A career in law can be stimulating and rewarding, but it is also very stressful and demanding. The academic work is difficult, and no matter how well you do, you won’t be allowed to practice as a lawyer until you have also completed a set amount of work experience.
The requirements to become a lawyer include study, and depending on where you are studying, 15 or 16 weeks of full-time work experience, also known as practical legal training (PLT). Criminal law work experience can be undertaken at a private law firm, at a Community Legal Centre or at a government body like the Office of the DPP or Legal Aid Commission. It is an opportunity to gain some hands-on experience and insight into your future career before you commence employment.
Work experience is invaluable, and a compulsory part of your legal qualification, but for many graduates, finding the time to complete work placements on top of studying, paid work and other commitments can be extremely difficult. Competition can also be high for the most sought-after placements, so it is always a good idea to prepare early if you want to be sure of finding a suitable position.
What will I learn during work experience?
Practical legal training is intended to teach you the skills that you need to fulfil your duties as a lawyer. The work can be varied but it should include a mixture of observing other lawyers and hands-on practical experience of your own.
Your criminal law work experience should include time working on real cases, time in court and plenty of guidance, direction, hand-on tuition and supervision from the Senior Lawyers. Although a certain amount of menial work is usually part of the experience, it’s also essential that you get direct experience of working on cases and learning procedures and techniques that the “Seniors” have developed and refined over many years.
Undertaking practical legal training at a top specialist law firm can help you to leapfrog other job applicants by learning important practical skills, and can make it easier when you ultimately start working.
Criminal law can be extremely varied so the broader your experience the better. So go into your PLT with a “can do” attitude and get as much exposure to as many facets of criminal law practice as you can.
If you aren’t prepared and experienced, you are likely to find the transition to full-time work as a criminal lawyer very demanding, stressful and difficult, and you may not be able to provide the best quality of service to your clients.
Where can I find work experience placements?
There are a number of different places you can look if you want to find criminal law work experience placements. Legal Aid runs a career development program that allows graduates to specialise in different areas of the law, including criminal law.
If you have a specific law firm in mind that you would like to work for, you can contact them directly, or search the job boards at your university. There are also a number of legal and advocacy organisations which provide opportunities for graduates to fulfil their PLT requirements – usually on an unpaid basis. These can include community legal centres, government organisations and a few non-government organisations that have in-house lawyers.

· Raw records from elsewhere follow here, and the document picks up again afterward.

{"compound": "Be3CS", "space_group": "P3m1", "system": "neutral V_Be (6-fold site), biaxially strained by -1.2% in the (0001) plane (ordered-cell indices), supercell of 35 atoms, chemical potentials of the pure elements", "method": "PBE+D3(BJ)", "defect formation enthalpy ΔHf [eV]": 2.09}
{"compound": "indium nitride (10-10)", "system": "6.1 Å thick film", "method": "DFT (PBEsol)", "surface energy σ [J/m²]": 1.27}
{"compound": "RbNiCl3", "space_group": "P63/mmc", "system": "neutral Rb vacancy, 30-atom cell", "method": "DFT (PBE)", "cell spin magnetic moment [μB]": 11, "largest atomic spin magnetic moment [μB]": 1.302}
{"compound": "BaSrTiHfO6", "space_group": "I-4", "system": "(100) surface, 5.7 Å film", "method": "MACE-MPA-0 (machine-learned potential)", "surface energy σ [J/m²]": 0.82}
{"compound": "NiPdGe", "space_group": "P-62m", "method": "AM05", "atomic volume [Å3/atom]": 13.2}
{"compound": "CoNi2Si6 (10-10)", "space_group": "P-3m1", "system": "9.8 Å thick film", "method": "vdW-DF", "remark": "doubtful: it includes the strain energy of another functional's geometry", "surface energy σ [J/m²]": 1.30}
{"compound": "Zr2Br5Cl3", "space_group": "P1", "method": "PBE+D3(BJ)", "mean Br NN distance [Å]": 2.549}
{"compound": "Ge3Si3N8", "space_group": "R3", "system": "Al substituting for Ge, 1 in 6", "method": "DFT-LDA", "remark": "doubtful", "cell spin magnetic moment [μB]": 1}
{"compound": "Hf3ZrS8", "space_group": "P-3m1", "system": "neutral H interstitial, 36-atom cell", "method": "DFT (PBE)", "remark": "doubtful", "cell spin magnetic moment [μB]": 0.000, "largest atomic spin magnetic moment [μB]": 0.000}
{"compound": "Mg2Hf2ZrTiO10", "space_group": "Cm", "method": "DFT (PBEsol)", "remark": "doubtful", "harmonic average of the effective mass of holes over crystal directions [m_e]": 1.099}
{"compound": "TiTaNbC3", "space_group": "P3m1", "method": "DFT (PBE)", "lattice parameter a [Å]": 3.140, "unit-cell parameter c [Å]": 7.668}
{"compound": "Hf2CoCuGe2 (11-20)", "space_group": "R3m", "system": "8.2 Å thick film", "method": "DFT (PBE)", "remark": "doubtful: it includes the strain energy of another functional's geometry", "surface energy σ [J/m²]": 2.04}
{"compound": "PtPdTe2Se2", "space_group": "Pm", "method": "r2SCAN meta-GGA", "density of electronic states g(E) within roughly 0.4 eV on either side of the Fermi level [states/eV per atom]": 0.347}
{"compound": "Ni3RuSi8", "space_group": "Pm-3m", "method": "PET-OMat-S (machine-learned potential)", "bulk modulus K [GPa]": 156}
{"compound": "MgZn5O6", "space_group": "R3", "system": "Li substituting for Zn (site 1 of 3), 1 in 20", "method": "DFT-LDA", "lattice parameter a [Å]": 5.532, "unit-cell parameter c [Å]": 15.42, "average bond length at the dopant site (4 nearest neighbors) [Å]": 1.941, "relative change in volume per atom [%]": -0.738}
{"compound": "monoclinic InGaO3", "system": "Ge_Ga, 1/6 substitution", "method": "r2SCAN meta-GGA", "remark": "doubtful: it includes the strain energy of another functional's geometry", "substitution energy [eV]": 1.87}
{"compound": "GeSi5N8", "space_group": "R-3m", "system": "In_Ge, 1/4 substitution", "method": "DFT (PBE)", "remark": "doubtful", "cell spin magnetic moment [μB]": 0.404, "largest atomic spin magnetic moment [μB]": 0.031}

Will I get paid for work experience?
Whether or not you get paid for your work experience will depend on where you work.
Because law firms are aware that PLT is a compulsory part of becoming a lawyer, they normally only offer unpaid positions. However, a number of firms will provide wages or at least travel and meal allowances to PLT students.
Undertaking 15 weeks of full-time work without being paid can put most people under a considerable amount of financial strain. In some cases, if you have previous legal experience, it may be possible to get some of it recognised and put towards your PLT requirement. If you think this may be an option, it is well worth investigating and speaking to your university.
Will I be able to get a job after completing my PLT?
Finding a job after graduation is not a given, especially in specialised fields of law. There is currently a large supply of law graduates and not enough lawyer jobs for them all. If you have completed PLT with an organisation or law firm, you have a foot in the door and a much better chance of being hired by them after you finish than an outsider would have.
Many law firms and organisations hire graduates once they have completed their PLT and this can be reassuring, especially when competition for jobs is fierce. Work experience is an essential part of becoming a qualified lawyer and it can equip you with the skills and competencies to enjoy a successful future in whatever field of law you choose to practice.